◆ What you need to do ◆
Answer these questions from the forum thread on delta caching:
1. Which configuration key does the asker set to "true" in cell1?
2. What does the asker observe each time cell3 is run?
3. What does the reply say the asker needs?

◆ Excerpted passage ◆
----------
0

I'd like to test delta-cache in local cluster mode (jupyter)

1. What I want to do:

Whole delta-formatted files aren't re-downloaded every time, only new data will be re-downloaded

2. What I've tried

...
# cell1
spark.conf.set("spark.databricks.io.cache.enabled", "true")

# cell2
spark.sql("""
CREATE TABLE my_table2
USING DELTA
LOCATION 'MY_S3_DELTA_FORMATTED_PATH';
""")

# cell3
import time
s = time.time()
spark.sql("select * from my_table2").show()
print(time.time() - s)

But cell3 shows the same time taken every time I run the cell, which means that the table is not cached.

Did I miss something?

Alex Ott
  • 80,552
  • 8
  • 87
  • 132
user3595632
  • 5,380
  • 10
  • 55
  • 111

1 Answers1

0

https://docs.databricks.com/optimizations/disk-cache.html

https://spark.apache.org/docs/3.0.0-preview/sql-ref-syntax-aux-cache-cache-table.html

Disk cache is different to Spark caching using SQL.

Read the links. Then I think the difference will be apparent. You have missed something.

You need CACHE ... TABLE....

thebluephantom
  • 16,458
  • 8
  • 40
  • 83
----------
◆ Given entries ◆

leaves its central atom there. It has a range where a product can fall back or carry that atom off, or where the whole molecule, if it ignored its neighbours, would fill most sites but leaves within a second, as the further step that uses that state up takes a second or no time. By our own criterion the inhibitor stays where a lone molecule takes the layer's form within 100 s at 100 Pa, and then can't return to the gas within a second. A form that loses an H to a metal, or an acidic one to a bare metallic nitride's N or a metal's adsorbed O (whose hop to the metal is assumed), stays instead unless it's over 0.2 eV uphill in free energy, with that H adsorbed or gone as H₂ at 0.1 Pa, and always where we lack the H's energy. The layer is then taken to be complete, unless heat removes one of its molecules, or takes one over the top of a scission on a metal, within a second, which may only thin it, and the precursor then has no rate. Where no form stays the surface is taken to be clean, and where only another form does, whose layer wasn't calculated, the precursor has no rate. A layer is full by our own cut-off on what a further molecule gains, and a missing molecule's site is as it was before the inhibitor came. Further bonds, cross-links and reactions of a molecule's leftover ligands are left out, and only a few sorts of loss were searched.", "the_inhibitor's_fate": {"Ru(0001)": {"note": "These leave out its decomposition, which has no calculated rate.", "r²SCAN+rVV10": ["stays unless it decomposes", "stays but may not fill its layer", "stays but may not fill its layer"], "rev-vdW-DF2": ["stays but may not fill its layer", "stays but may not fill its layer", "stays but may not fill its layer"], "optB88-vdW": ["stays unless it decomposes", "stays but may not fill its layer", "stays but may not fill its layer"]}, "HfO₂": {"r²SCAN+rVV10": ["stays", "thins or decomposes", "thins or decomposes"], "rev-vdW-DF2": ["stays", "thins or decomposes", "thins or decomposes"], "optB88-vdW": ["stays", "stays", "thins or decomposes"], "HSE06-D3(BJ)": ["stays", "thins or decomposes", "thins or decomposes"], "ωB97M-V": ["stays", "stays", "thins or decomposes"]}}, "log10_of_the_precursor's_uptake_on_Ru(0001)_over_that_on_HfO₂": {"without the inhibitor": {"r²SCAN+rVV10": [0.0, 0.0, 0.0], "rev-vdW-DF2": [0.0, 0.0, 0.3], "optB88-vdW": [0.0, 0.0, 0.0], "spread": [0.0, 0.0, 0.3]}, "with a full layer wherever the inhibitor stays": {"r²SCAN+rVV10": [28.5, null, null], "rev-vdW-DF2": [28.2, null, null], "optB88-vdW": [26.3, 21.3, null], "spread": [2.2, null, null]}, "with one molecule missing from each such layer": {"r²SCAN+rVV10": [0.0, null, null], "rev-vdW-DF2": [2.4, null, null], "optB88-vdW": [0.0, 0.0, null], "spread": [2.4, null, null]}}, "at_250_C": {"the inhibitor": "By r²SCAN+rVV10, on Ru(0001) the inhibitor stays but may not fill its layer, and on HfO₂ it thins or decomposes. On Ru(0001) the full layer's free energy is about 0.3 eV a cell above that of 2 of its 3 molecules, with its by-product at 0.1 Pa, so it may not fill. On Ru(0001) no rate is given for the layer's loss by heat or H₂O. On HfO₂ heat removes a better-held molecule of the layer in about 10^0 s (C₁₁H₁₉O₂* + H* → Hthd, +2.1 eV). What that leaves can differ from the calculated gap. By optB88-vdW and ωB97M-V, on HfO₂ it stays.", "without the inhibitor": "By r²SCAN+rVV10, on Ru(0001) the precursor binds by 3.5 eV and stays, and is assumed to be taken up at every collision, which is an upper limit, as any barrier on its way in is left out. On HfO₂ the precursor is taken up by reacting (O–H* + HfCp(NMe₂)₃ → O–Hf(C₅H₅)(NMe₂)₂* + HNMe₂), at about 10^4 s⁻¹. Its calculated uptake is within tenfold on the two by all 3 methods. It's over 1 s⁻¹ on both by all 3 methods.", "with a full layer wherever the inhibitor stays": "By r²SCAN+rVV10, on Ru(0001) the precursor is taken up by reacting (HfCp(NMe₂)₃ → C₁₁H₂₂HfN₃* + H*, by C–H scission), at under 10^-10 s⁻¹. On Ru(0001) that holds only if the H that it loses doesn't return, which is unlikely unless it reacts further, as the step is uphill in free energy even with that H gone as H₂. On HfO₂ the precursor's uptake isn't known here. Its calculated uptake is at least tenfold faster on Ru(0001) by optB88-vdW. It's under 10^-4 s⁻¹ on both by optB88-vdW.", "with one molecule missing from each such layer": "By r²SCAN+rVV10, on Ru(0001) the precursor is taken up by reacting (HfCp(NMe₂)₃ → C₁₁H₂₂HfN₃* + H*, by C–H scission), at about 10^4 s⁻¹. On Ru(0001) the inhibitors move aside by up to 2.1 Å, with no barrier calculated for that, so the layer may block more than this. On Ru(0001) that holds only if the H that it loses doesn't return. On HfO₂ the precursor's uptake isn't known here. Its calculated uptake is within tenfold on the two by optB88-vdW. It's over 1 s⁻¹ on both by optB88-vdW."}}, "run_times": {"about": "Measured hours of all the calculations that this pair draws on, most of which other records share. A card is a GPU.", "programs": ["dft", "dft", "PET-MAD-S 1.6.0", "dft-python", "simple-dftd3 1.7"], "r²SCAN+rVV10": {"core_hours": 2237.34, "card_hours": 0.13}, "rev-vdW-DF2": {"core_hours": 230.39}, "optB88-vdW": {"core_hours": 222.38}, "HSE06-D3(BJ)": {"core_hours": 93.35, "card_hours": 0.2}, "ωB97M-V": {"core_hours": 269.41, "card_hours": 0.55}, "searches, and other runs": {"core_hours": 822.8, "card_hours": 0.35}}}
----------
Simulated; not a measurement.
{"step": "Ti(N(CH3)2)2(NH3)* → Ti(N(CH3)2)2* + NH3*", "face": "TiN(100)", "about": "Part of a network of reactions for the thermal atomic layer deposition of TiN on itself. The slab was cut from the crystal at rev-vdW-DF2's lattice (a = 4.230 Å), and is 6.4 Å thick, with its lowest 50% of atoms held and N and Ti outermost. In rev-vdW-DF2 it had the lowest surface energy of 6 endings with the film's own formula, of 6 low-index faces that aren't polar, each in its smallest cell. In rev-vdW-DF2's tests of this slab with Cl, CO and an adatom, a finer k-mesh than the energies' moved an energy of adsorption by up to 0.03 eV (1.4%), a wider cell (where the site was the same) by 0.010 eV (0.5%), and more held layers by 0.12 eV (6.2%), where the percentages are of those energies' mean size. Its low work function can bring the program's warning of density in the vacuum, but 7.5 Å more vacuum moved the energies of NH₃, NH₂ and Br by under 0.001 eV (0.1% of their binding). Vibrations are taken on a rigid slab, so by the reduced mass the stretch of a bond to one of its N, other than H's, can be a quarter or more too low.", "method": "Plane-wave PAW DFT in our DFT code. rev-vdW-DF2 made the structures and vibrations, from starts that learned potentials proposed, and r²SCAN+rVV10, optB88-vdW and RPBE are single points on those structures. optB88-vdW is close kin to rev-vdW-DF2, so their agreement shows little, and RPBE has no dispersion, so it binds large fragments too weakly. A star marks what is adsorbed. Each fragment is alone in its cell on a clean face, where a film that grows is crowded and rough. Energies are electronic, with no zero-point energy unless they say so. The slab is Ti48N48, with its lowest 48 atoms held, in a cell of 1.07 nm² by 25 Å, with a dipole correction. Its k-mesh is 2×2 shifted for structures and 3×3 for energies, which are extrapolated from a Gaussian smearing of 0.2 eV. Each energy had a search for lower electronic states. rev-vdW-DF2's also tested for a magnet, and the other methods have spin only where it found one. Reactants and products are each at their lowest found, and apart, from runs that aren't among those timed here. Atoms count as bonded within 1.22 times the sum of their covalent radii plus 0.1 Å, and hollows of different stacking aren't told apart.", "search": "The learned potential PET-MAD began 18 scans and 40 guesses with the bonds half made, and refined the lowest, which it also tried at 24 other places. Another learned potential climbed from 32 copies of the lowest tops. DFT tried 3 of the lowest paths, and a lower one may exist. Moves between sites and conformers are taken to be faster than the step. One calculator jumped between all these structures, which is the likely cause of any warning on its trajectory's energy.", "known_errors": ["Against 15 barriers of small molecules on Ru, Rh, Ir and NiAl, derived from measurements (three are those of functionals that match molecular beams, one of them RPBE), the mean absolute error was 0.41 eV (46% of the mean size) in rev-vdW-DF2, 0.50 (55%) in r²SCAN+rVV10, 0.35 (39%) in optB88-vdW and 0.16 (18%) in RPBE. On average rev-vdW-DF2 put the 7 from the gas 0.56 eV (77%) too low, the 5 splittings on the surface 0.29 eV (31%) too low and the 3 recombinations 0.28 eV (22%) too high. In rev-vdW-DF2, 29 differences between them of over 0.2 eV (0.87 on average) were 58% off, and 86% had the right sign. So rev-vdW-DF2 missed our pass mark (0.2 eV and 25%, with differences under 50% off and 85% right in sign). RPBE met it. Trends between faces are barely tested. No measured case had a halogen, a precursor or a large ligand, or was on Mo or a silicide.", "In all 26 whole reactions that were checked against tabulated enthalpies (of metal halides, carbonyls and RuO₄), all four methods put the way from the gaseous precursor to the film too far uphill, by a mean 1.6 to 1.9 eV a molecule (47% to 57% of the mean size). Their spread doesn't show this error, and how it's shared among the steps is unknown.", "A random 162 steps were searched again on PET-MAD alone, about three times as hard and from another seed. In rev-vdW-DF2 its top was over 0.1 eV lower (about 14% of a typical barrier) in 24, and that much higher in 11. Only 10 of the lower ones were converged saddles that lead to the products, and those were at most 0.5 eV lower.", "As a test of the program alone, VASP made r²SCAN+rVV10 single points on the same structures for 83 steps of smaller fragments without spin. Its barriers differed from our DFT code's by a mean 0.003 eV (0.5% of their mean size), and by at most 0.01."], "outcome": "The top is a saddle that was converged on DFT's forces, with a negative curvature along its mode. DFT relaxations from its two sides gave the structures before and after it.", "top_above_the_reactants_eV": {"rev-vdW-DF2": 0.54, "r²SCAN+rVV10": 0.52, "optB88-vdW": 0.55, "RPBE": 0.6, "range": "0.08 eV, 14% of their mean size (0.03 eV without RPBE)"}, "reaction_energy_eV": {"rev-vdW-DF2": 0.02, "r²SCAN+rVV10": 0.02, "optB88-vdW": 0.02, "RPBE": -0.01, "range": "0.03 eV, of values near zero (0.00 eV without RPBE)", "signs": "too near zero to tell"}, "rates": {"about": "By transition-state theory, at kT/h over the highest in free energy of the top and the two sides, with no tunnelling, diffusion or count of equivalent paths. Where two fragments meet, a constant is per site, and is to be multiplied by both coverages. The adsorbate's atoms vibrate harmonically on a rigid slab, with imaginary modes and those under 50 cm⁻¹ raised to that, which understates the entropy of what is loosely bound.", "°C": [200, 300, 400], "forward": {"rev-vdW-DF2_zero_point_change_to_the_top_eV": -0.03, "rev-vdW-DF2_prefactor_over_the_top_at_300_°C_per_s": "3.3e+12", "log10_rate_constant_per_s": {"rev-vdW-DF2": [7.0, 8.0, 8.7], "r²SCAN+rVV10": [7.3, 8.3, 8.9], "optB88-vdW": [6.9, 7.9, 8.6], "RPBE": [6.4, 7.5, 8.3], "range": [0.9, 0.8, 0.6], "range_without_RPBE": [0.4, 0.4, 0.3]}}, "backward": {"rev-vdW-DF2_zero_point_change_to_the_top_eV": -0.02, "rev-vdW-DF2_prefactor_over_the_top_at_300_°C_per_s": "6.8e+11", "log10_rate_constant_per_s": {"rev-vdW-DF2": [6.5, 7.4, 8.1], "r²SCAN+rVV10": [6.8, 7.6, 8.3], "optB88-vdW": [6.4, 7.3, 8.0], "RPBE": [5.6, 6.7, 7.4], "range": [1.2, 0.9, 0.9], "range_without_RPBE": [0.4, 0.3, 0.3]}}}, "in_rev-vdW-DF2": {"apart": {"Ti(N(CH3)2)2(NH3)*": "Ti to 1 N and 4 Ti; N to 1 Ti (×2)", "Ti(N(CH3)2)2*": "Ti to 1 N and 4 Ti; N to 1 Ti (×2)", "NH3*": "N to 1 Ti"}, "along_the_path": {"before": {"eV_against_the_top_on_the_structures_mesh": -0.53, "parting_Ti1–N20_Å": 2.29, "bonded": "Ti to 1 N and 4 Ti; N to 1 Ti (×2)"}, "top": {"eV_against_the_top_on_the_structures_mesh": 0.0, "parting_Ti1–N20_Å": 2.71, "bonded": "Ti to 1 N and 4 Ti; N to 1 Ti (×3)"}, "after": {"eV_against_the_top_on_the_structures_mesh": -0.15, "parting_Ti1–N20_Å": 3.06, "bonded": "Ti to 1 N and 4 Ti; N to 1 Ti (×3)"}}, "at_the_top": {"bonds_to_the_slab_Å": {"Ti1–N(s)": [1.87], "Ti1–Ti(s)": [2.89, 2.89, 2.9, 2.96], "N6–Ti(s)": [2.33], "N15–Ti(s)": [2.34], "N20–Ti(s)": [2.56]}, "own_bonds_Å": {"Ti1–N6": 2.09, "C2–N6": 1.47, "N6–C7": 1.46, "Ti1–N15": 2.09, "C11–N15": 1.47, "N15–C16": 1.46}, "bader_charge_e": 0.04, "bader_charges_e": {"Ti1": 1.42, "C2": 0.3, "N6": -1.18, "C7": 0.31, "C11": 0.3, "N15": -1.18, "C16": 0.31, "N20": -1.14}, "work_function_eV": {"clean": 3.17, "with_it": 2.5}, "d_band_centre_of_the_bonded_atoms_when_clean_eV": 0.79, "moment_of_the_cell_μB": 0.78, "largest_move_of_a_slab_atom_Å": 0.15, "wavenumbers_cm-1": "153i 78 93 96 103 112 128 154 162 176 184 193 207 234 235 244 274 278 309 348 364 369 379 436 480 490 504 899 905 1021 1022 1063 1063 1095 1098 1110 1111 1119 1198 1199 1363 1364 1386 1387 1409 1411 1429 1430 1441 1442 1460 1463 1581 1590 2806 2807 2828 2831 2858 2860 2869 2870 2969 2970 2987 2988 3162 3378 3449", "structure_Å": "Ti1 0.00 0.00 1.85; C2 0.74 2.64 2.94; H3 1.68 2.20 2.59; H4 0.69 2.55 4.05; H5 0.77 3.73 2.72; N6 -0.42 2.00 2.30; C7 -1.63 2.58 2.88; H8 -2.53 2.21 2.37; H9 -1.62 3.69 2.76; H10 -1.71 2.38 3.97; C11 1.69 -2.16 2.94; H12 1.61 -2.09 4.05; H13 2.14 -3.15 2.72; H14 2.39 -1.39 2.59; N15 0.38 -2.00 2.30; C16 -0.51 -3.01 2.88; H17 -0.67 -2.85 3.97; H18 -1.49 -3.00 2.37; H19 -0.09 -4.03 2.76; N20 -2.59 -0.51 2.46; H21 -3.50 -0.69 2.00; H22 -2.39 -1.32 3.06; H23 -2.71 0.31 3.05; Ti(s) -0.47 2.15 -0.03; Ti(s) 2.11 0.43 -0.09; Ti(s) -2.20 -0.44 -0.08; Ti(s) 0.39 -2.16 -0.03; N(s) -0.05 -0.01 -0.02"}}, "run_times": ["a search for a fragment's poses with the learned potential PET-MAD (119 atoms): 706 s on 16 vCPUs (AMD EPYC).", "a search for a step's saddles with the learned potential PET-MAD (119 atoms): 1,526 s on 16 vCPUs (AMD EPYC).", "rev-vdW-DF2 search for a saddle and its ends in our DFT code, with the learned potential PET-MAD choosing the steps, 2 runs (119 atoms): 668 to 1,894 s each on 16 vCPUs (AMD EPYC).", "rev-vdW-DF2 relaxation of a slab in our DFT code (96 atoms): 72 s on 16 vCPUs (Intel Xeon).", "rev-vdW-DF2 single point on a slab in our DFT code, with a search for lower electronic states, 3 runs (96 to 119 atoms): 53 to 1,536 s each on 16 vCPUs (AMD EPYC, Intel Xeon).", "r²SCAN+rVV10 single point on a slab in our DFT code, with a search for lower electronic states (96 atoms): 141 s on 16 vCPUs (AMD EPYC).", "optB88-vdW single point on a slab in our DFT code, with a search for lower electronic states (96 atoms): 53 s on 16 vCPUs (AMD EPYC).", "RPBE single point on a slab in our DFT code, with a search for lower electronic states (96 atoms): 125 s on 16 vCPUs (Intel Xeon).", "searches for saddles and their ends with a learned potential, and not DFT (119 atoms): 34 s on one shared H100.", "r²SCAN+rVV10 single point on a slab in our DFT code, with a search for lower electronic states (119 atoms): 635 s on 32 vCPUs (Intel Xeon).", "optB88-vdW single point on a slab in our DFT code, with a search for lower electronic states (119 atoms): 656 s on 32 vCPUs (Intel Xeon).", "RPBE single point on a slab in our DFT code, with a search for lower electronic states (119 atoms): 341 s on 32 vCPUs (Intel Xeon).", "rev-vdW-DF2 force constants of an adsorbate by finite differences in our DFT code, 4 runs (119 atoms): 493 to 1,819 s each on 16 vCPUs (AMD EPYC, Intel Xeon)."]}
----------
◆ Output of the task ◆
1. spark.databricks.io.cache.enabled
2. It shows the same time taken every time, which the asker takes to mean the table is not cached.
3. CACHE ... TABLE....